## Instructions to follow
Look below for the line containing "I 0.7495 0.3257 0.6619"; from there through the line containing "PBE+U (VASP) |", both lines included, please set down each line exactly and nothing else.

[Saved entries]

<<<<

Computed properties of V4I5Br3 (Cm)

V4I5Br3 was derived from VI2 (P-3m1) by replacing 37.5% of the I by Br in an ordered pattern.

How was it computed?
The geometry is from r2SCAN+D3(BJ) (our DFT code, 500 eV cutoff) under symmetry constraints. Single-point runs followed with G0W0@r2SCAN (VASP).

Computing times, on virtual CPUs of a shared AMD EPYC server
Method | k-points | One run
r2SCAN+D3(BJ) (our DFT code) | 4×4×4 | 3.9 min on 2 CPUs
HSE06+D3(BJ) (VASP) | 2×2×2 | not given
DD-r2SCANH (our DFT code) | 2×2×2 | 96 s on 2 CPUs
G0W0@r2SCAN (VASP) | 2×2×2 | not given
evGW0@r2SCAN (VASP) | 2×2×2 | not given
PBEsol+DMFT (w2dynamics) | 6×6×6 | not given
One run is the wall time to compute the 12-atom cell from scratch, at fixed geometry with those k-points, plus any analysis of its bands, orbitals and charges, which differs between methods. One run of DD-r2SCANH (our DFT code) leaves out the run for its permittivity. DMFT's k-points and times are for primitive cells, which can have fewer atoms, and one run covers its bands and all the iterations of its loop.

The G0W0@r2SCAN gap is rough, as its basis and k-mesh aren't fully converged. Spin-orbit coupling is left out of the properties listed below, though the crystal holds I. The formation energy's elemental references include the Br2 molecule and the I2 molecule. Bulk V4I5Br3 was computed with parallel spins. At its relaxed geometry under rVV10, the lower of two antiparallel starts ends about 20 meV per magnetic atom lower, so the moment, gap and stability given are not the ground state's.

Where are the atoms?
The crystal is monoclinic (Cm). Its primitive cell in fractional coordinates:
a, b, c = 6.597, 7.943, 7.968 Å; α, β, γ = 120.11°, 90°, 91.55°
V 0.0045 0.003 0.0052
V 0.0045 0.003 0.4977
V 0.9996 0.4996 0.9998
V 0.0035 0.4949 0.4974
Br 0.2184 0.1741 0.337
Br 0.21 0.1743 0.8371
Br 0.7946 0.8283 0.1641
I 0.2518 0.6724 0.3351
I 0.2518 0.6724 0.8373
I 0.7495 0.3257 0.1638
I 0.7495 0.3257 0.6619
I 0.7624 0.8268 0.6634

What is known of its stability?
At 0 K, r2SCAN+D3(BJ) finds no imaginary vibration at the zone centre. Its r2SCAN+D3(BJ) energy of mixing from VI2 and VBr2 in the P-3m1 structure is +13 meV/atom.

What does the calculation predict?
Band gap (eV): r2SCAN+D3(BJ) gives 1.96, G0W0@r2SCAN gives 3.27
Formation energy (eV/atom): r2SCAN+D3(BJ) gives −1.198
Spin moment per atom (μB): r2SCAN+D3(BJ) gives 1.00
Volume per atom (Å³): r2SCAN+D3(BJ) gives 30.08

In r2SCAN+D3(BJ) the valence edge is mainly V d; the conduction edge is mainly V d. The self-consistent evGW0@r2SCAN in the program VASP gives a band gap of 3.70 eV. Local-orbital LDA in the program SIESTA disagrees on the band gap, giving 0.64 eV. PBEsol+SOC in the program VASP disagrees on the band gap, giving 0.82 eV. Dynamical mean-field theory (PBEsol+DMFT in w2dynamics; U = 5.8 eV and J = 0.64 eV on V d; a static U of 3 eV on Br p and 3 eV on I p) describes the paramagnet at 600 K. Such results depend on U and J, and a gap is typically 0.6 eV off. The paramagnet is an insulator, whose states are 87% V d just below the gap and 84% just above. It has a gap of about 2.4 eV and unscreened d moments of up to 3.0 μB.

Orthorhombic YCoO3 from first principles

The starting structure is Materials Project mp-22668.

VASP relaxed the atoms and the lattice in PBE+U, with PBE PAW potentials (O, Co, Y_sv), a 520 eV cutoff, Gaussian smearing of 0.05 eV, U = 3.32 eV on Co d and 4×3×5 k-points along the computed cell's own vectors. r2SCAN was run once at that geometry, with no U, from the same starting spins. The spins are collinear and spin–orbit coupling is left out, so no moment has an orbital part. An atom's moment is the part within a sphere round it, so the atoms' moments needn't add up to the cell's.

Computing times, on virtual CPUs of a shared server
Method | k-points | Work | Runs | Total CPU time
PBE+U (VASP) | 4×3×5 | 1 cell of 20 atoms, relaxed | 16 | 16 h
r2SCAN (VASP) | 4×3×5 | 1 cell of 20 atoms, fixed geometry | 1 | 26 min
A total includes any relaxation, mostly from another method's geometry, and further runs for band edges, spin states, other properties or references, whose cells and meshes can differ.

The PBE+U formation energy is against the pure elements, each relaxed by the same method but with no U on Co. It includes the fitted corrections of Wang et al. (2021) that the Materials Project uses: −0.687 eV for each O and −1.638 eV for each Co. In a test on known compounds, such values lay typically 0.05 eV per atom from measured enthalpies, and over 0.18 in one case of ten. It doesn't show whether the crystal is stable against other compounds.

The crystal is orthorhombic (Pnma). Its 20-atom cell in JSON:
{"lattice_angstrom": [[5.4648, 0.0, 0.0], [0.0, 7.4098, 0.0], [0.0, 0.0, 5.1699]], "species": ["O", "O", "O", "O", "O", "O", "O", "O", "O", "O", "O", "O", "Co", "Co", "Co", "Co", "Y", "Y", "Y", "Y"], "fractional": [[0.8009, 0.5504, 0.8063], [0.6991, 0.0504, 0.3063], [0.3009, 0.9496, 0.6937], [0.1991, 0.4496, 0.1937], [0.6991, 0.4496, 0.3063], [0.8009, 0.9496, 0.8063], [0.1991, 0.0504, 0.1937], [0.3009, 0.5504, 0.6937], [0.029, 0.25, 0.6001], [0.471, 0.75, 0.1001], [0.971, 0.75, 0.3999], [0.529, 0.25, 0.8999], [0.0, 0.5, 0.5], [0.0, 0.0, 0.5], [0.5, 0.5, 0.0], [0.5, 0.0, 0.0], [0.929, 0.25, 0.019], [0.429, 0.25, 0.481], [0.571, 0.75, 0.519], [0.071, 0.75, 0.981]]}

Spin moments in μB, in the same order of atoms:
PBE+U: 0.00 0.00 0.00 0.00 0.00 0.00 0.00 0.00 0.00 0.00 0.00 0.00 0.00 0.00 0.00 0.00 0.00 0.00 0.00 0.00
r2SCAN: 0.00 0.00 0.00 0.00 0.00 0.00 0.00 0.00 0.00 0.00 0.00 0.00 0.01 0.01 0.01 0.01 0.00 0.00 0.00 0.00

Property | Method and value
Net spin moment of the 20-atom cell | PBE+U gives 0.00 μB, r2SCAN gives 0.00 μB
Formation energy | PBE+U gives −2.650 eV/atom
Volume | PBE+U gives 10.47 Å³ per atom

In PBE+U the state given has no atom with a moment of 0.1 μB or more, and a gap at the computed k-points. Its spins started with sizes of 0.6 μB on Co. The crystal was first relaxed from a start with parallel spins, and two other patterns of signs were then tried at that geometry. Both ended with much the same moments as the first. An order that wasn't tried may lie lower. The same was done from high starting moments on Co, which ended 4 meV per atom higher, with up to 2.0 μB on Co. The relaxation kept the symmetry of the atoms and their starting spins. Any distortions of under 0.02 Å were then averaged out.

The measured lattice constant c is 5.1388 Å at 300 K (Mehta et al., 1997), while PBE+U gives 5.170 Å. The measured lattice constant a is 5.4191 Å at 300 K (Mehta et al., 1997), while PBE+U gives 5.465 Å. The measured lattice constant b is 7.3658 Å at 300 K (Mehta et al., 1997), while PBE+U gives 7.410 Å.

WZrTe4 (P21/m)

WZrTe4 was modelled from WMoTe4 (P21/m; itself made from MoTe2 by substitution) by replacing Mo by Zr.

Method
We optimised the atoms and lattice with plane-wave PBE+D3(BJ) in VASP, keeping the symmetry.

Computing times, on virtual CPUs of a shared server
Method | k-points | One run
PBE+D3(BJ) (VASP) | 5×9×3 | 2.4 min on 4 CPUs
One run is the wall time to compute the 12-atom cell from scratch, at fixed geometry with those k-points, plus any analysis of its bands, orbitals and charges, which differs between methods.

The density of states is a broadened average over interpolated bands, and can be 20% or more from the value at the Fermi level itself.

Structure
Monoclinic, P21/m (No. 11), with a = 6.408 Å, b = 3.623 Å, c = 13.864 Å, β = 97.8°
Zr 2e (0.748, 1/4, 0.5001)
Te 2e (0.606, 1/4, 0.1037), 2e (0.128, 3/4, 0.1476), 2e (0.459, 1/4, 0.6425), 2e (0.038, 1/4, 0.3605)
W 2e (0.181, 1/4, 0.0071)

Properties
Formation energy (eV/atom): PBE+D3(BJ) gives −0.426
Volume per atom (Å³): PBE+D3(BJ) gives 26.58
Density of states within 0.4 eV of E_F (states/eV per atom): PBE+D3(BJ) gives 0.39

It has no band gap in PBE+D3(BJ), and the states at the Fermi level are mainly Te p and Zr d. Local-orbital optB88-vdW in the program CP2K disagrees on the volume per atom, giving 29.77 Å³.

Monoclinic SrPtAs2O8 from first principles

This crystal was built from BaPtAs2O8 (C2/m; itself a constructed crystal) by replacing Ba by Sr.

Method
Our DFT code relaxed the cell in r2SCAN, with our DFT code's soft PAW datasets, plane waves to 500 eV, Gaussian smearing of 0.02 eV. That geometry also served for G0W0@r2SCAN (VASP). A copy was also relaxed with PBEsol (our DFT code).

Computing times, on virtual CPUs of a shared AMD EPYC server
Method | k-points | One run
r2SCAN (our DFT code) | 6×6×4 | 73 s on 1 CPU
PBEsol (our DFT code) | 6×6×4 | 42 s on 1 CPU
r2SCAN+D3(BJ)-ATM (our DFT code) | 6×6×4 | 47 s on 2 CPUs
LMBJ (VASP) | 6×6×4 | not given
TPSSh (VASP) | 4×4×2 | not given
HSE06 (our DFT code) | 4×4×2 | 56 s on 1 CPU
G0W0@r2SCAN (VASP) | 4×4×2 | not given
QSGW (VASP) | 2×2×1 | not given
G0W0+BSE (VASP) | 7×7×4 | not given
One run is the wall time to compute the 12-atom cell from scratch, at fixed geometry with those k-points, plus any analysis of its bands, orbitals and charges, which differs between methods. The time of a method with +BSE in its name includes its semilocal bands and screening, but not the run whose gap it borrows.

The G0W0@r2SCAN gap is rough, as its basis and k-mesh aren't fully converged. Spin-orbit coupling is left out of the properties listed below, though the crystal holds Pt.

Structure
The crystal is monoclinic (C2/m). Its primitive cell in extended XYZ format, in Å:
12
Lattice="4.0229 -2.7173 0.0029 4.0229 2.7173 0.0029 -0.4929 0 7.4984" pbc="T T T"
O 1.735 0 3.865
O 5.818 0 3.639
O 1.981 0 6.819
O 5.572 0 0.685
O 3.9 -1.39 2.249
O 3.653 1.39 5.255
O 3.653 -1.39 5.255
O 3.9 1.39 2.249
As 2.629 0 5.298
As 4.924 0 2.207
Sr 0 0 0
Pt -0.246 0 3.749

Stability
At 0 K, r2SCAN finds no imaginary vibration at the zone centre, though PBEsol finds a vibration that is very soft or unstable.

Properties
Property | r2SCAN | G0W0@r2SCAN | PBEsol
Band gap (eV) | 1.96 | 3.78 | 1.53
Formation energy (eV/atom) | −1.560 | n/a | −1.460
Volume per atom (Å³) | 13.66 | n/a | 13.61
Bulk modulus (GPa) | n/a | n/a | 64
Harmonic-mean hole mass (m_e) | 2.54 | n/a | 2.48
Mean electronic permittivity | 3.83 | n/a | 4.17

In r2SCAN the gap is indirect; the valence edge is mainly O p and Pt d; the conduction edge is mainly Pt d and O p. QSGW tends to overestimate gaps. The self-consistent QSGW in the program VASP gives a band gap of 4.80 eV. Excitons were added by the Bethe-Salpeter equation (G0W0+BSE, in VASP), on r2SCAN bands moved rigidly to the gap of G0W0@r2SCAN. In tests, such excitons' binding energies lay 10 to 90% above those of published calculations. The ions are held still. In a polar crystal their screening weakens the real binding, at times severalfold if it is well under 1 eV. In G0W0+BSE, the lowest direct exciton's binding energy is 1.74 eV. The binding energy counts from the smallest direct gap, and that exciton is dark or weak.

Orthorhombic TaTi4Pt3 from first principles

This crystal was built from Ta5Pt3 (Cmmm) by replacing 80% of the Ta by Ti in an ordered pattern.

The geometry is from r2SCAN (VASP, 450 eV cutoff) under symmetry constraints. Single-point runs followed with the hybrid HSE06 (VASP). Values from PBEsol (VASP) and the machine-learned potential MACE-MPA-0 follow a separate relaxation.

Computing times, on virtual CPUs of a shared Intel Xeon server
Method | k-points | One run
r2SCAN (VASP) | 7×7×9 | 4.2 min on 2 CPUs
PBEsol (VASP) | 7×7×9 | 4.8 min on 1 CPU
LAK (VASP) | 7×7×9 | 8.6 min on 1 CPU
HSE06 (VASP) | 6×6×8 | 78 min on 16 CPUs
MACE-MPA-0 | n/a | under 1 s on 1 CPU
One run is the wall time to compute the 8-atom cell from scratch, at fixed geometry with those k-points, plus any analysis of its bands, orbitals and charges, which differs between methods. HSE06 (VASP) takes its exact exchange from every second k-point along each axis.

HSE06 tends to make a metal's bands too wide and its moments too large, so a GGA is often nearer to measurement. The density of states is a broadened average over interpolated bands, and can be 20% or more from the value at the Fermi level itself.

data_TaTi4Pt3
_symmetry_space_group_name_H-M 'Cmmm'
_symmetry_Int_Tables_number 65
_cell_length_a 7.82
_cell_length_b 8.218
_cell_length_c 3.98
_cell_angle_alpha 90
_cell_angle_beta 90
_cell_angle_gamma 90
loop_
_atom_site_label
_atom_site_fract_x
_atom_site_fract_y
_atom_site_fract_z
Ta1 0 0 0
Ti1 0.25 0.25 0
Ti2 0.2688 0 0.5
Pt1 0 0.5 0
Pt2 0 0.2461 0.5

Property | r2SCAN | HSE06 | PBEsol | MACE-MPA-0
Formation energy (eV/atom) | −0.712 | n/a | −0.668 | −0.690
Volume per atom (Å³) | 15.99 | n/a | 15.59 | 16.10
Density of states within 0.4 eV of E_F (states/eV per atom) | 1.09 | 0.70 | 1.20 | n/a

It has no band gap in r2SCAN, and the states at the Fermi level are mainly Ti d. It has none in HSE06 either. The force field EAM has no result, as it relaxes the crystal to another structure.

At 0 K, MACE-MPA-0 finds it unstable, with imaginary vibration at the zone centre (down to 34i cm⁻¹).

Computed properties of Ru4CuAl3 (R-3m)

This crystal was built from Rh4CuAl3 (R-3m; itself a constructed crystal) by replacing Rh by Ru.

VASP relaxed the cell in r2SCAN, with PBE PAW potentials (Al, Cu, Ru_pv), a 500 eV cutoff, Gaussian smearing of 0.1 eV. That geometry also served for RPA@r2SCAN (VASP). A copy was also relaxed with PBEsol (VASP) and the machine-learned potential SevenNet-l3i5.

Computing times, on virtual CPUs of a shared Intel Xeon server
Method | k-points | One run
r2SCAN (VASP) | 11×11×11 | not given
r2SCAN (GPAW) | 11×11×11 | 16 min on 8 CPUs
PBEsol (VASP) | 11×11×11 | not given
LAK (VASP) | 11×11×11 | not given
TASK (VASP) | 11×11×11 | not given
RPA@r2SCAN (VASP) | n/a | not given
SevenNet-l3i5 | n/a | under 1 s on 1 CPU
One run is the wall time to compute the 8-atom cell from scratch, at fixed geometry with those k-points, plus any analysis of its bands, orbitals and charges, which differs between methods. The RPA's time for a cell covers about twenty starts of its program, on the primitive cell and several k-meshes, which count as one run.

The RPA's numerical error is about 5 meV per atom in a crystal with a clear gap and 15 in one without, or at times three times that, so it doesn't resolve smaller differences. The density of states is a broadened average over interpolated bands, and can be 20% or more from the value at the Fermi level itself.

The crystal is trigonal (R-3m). Its primitive cell in extended XYZ format, in Å:
8
Lattice="0 0 -4.2032 -3.6401 0 -2.1016 1.2134 6.8631 2.1016" pbc="T T T"
Al -1.213 3.432 -2.102
Al 0 5.126 0
Al -2.427 1.737 -4.203
Cu 0 0 0
Ru 0 2.545 0
Ru -2.427 4.318 -4.203
Ru -1.213 0.824 -2.102
Ru -1.213 6.039 -2.102

Method | Formation energy (eV/atom) | Volume per atom (Å³) | Bulk modulus (GPa) | Density of states at E_F (states/eV per atom)
r2SCAN | −0.417 | 13.13 | n/a | 0.96
PBEsol | −0.347 | 13.01 | n/a | 1.00
RPA@r2SCAN | −0.351 | n/a | n/a | n/a
SevenNet-l3i5 | −0.397 | 13.48 | 210 | n/a

It has no band gap in r2SCAN, and the states at the Fermi level are mainly Ru d.

At 0 K, SevenNet-l3i5 finds no imaginary vibration in a supercell of 32 atoms.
Orthorhombic CaCu4P2 from first principles

This crystal was derived from CaAg4P2 (Cmmm; itself a constructed crystal) by replacing Ag by Cu.

How was it computed?
The geometry is from r2SCAN (VASP, 520 eV cutoff) under symmetry constraints. Values from PBEsol (VASP) and the machine-learned potential PET-MAD-S 1.6 follow a separate relaxation.

Computing times, on virtual CPUs of a shared Intel Xeon server
Method | k-points | One run
r2SCAN (VASP) | 12×12×11 | not given
PBEsol (VASP) | 12×12×11 | not given
MS2 (GPAW) | 12×12×11 | 13 min on 8 CPUs
MS-PBEl (VASP) | 12×12×11 | not given
PET-MAD-S 1.6 | n/a | under 1 s on 1 CPU
One run is the wall time to compute the 7-atom cell from scratch, at fixed geometry with those k-points, plus any analysis of its bands, orbitals and charges, which differs between methods.

The formation energy's elemental references include orthorhombic P. Optical values are for the mean permittivity over polarisations, from direct transitions, broadened by 0.1 eV or more, and lack excitons, local fields and phonons. They have a k-mesh of their own (18×18×18), which can leave them a few per cent off. Free electrons have Gaussian fillings of 0.2 eV here, and an assumed damping of 0.1 eV. In tests on known metals, the reflectance of orange or red light was typically 5 points off, but up to 30 in coloured ones such as copper and gold. In tests on known crystals, the index and extinction at 193 nm were typically 0.1 off, and at times 0.6.

Where are the atoms?
The crystal is orthorhombic (Cmmm). Its primitive cell in JSON:
{"lattice_angstrom": [[1.9412, -6.6347, 0.0], [1.9412, 6.6347, 0.0], [0.0, 0.0, 3.8947]], "species": ["P", "P", "Ca", "Cu", "Cu", "Cu", "Cu"], "fractional": [[0.5902, 0.4098, 0.5], [0.4098, 0.5902, 0.5], [0.0, 0.0, 0.0], [0.6858, 0.3142, 0.0], [0.3142, 0.6858, 0.0], [0.8143, 0.1857, 0.5], [0.1857, 0.8143, 0.5]]}

What is known of its stability?
At 0 K, PET-MAD-S 1.6 finds no imaginary vibration in a supercell of 56 atoms.

What does the calculation predict?
Formation energy (eV/atom): r2SCAN gives −0.453, PBEsol gives −0.446, PET-MAD-S 1.6 gives −0.457
Volume per atom (Å³): r2SCAN gives 14.33, PBEsol gives 14.00, PET-MAD-S 1.6 gives 14.34
Reflectance at 589 nm (%): r2SCAN gives 50.2, PBEsol gives 51.1
Refractive index at 589 nm: r2SCAN gives 2.56, PBEsol gives 2.68
Extinction coefficient at 193 nm: r2SCAN gives 1.76, PBEsol gives 1.83
Bulk modulus (GPa): PET-MAD-S 1.6 gives 78

It has no band gap in r2SCAN.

>>>>

## Finished task
I 0.7495 0.3257 0.6619
I 0.7624 0.8268 0.6634

What is known of its stability?
At 0 K, r2SCAN+D3(BJ) finds no imaginary vibration at the zone centre. Its r2SCAN+D3(BJ) energy of mixing from VI2 and VBr2 in the P-3m1 structure is +13 meV/atom.

What does the calculation predict?
Band gap (eV): r2SCAN+D3(BJ) gives 1.96, G0W0@r2SCAN gives 3.27
Formation energy (eV/atom): r2SCAN+D3(BJ) gives −1.198
Spin moment per atom (μB): r2SCAN+D3(BJ) gives 1.00
Volume per atom (Å³): r2SCAN+D3(BJ) gives 30.08

In r2SCAN+D3(BJ) the valence edge is mainly V d; the conduction edge is mainly V d. The self-consistent evGW0@r2SCAN in the program VASP gives a band gap of 3.70 eV. Local-orbital LDA in the program SIESTA disagrees on the band gap, giving 0.64 eV. PBEsol+SOC in the program VASP disagrees on the band gap, giving 0.82 eV. Dynamical mean-field theory (PBEsol+DMFT in w2dynamics; U = 5.8 eV and J = 0.64 eV on V d; a static U of 3 eV on Br p and 3 eV on I p) describes the paramagnet at 600 K. Such results depend on U and J, and a gap is typically 0.6 eV off. The paramagnet is an insulator, whose states are 87% V d just below the gap and 84% just above. It has a gap of about 2.4 eV and unscreened d moments of up to 3.0 μB.

Orthorhombic YCoO3 from first principles

The starting structure is Materials Project mp-22668.

VASP relaxed the atoms and the lattice in PBE+U, with PBE PAW potentials (O, Co, Y_sv), a 520 eV cutoff, Gaussian smearing of 0.05 eV, U = 3.32 eV on Co d and 4×3×5 k-points along the computed cell's own vectors. r2SCAN was run once at that geometry, with no U, from the same starting spins. The spins are collinear and spin–orbit coupling is left out, so no moment has an orbital part. An atom's moment is the part within a sphere round it, so the atoms' moments needn't add up to the cell's.

Computing times, on virtual CPUs of a shared server
Method | k-points | Work | Runs | Total CPU time
PBE+U (VASP) | 4×3×5 | 1 cell of 20 atoms, relaxed | 16 | 16 h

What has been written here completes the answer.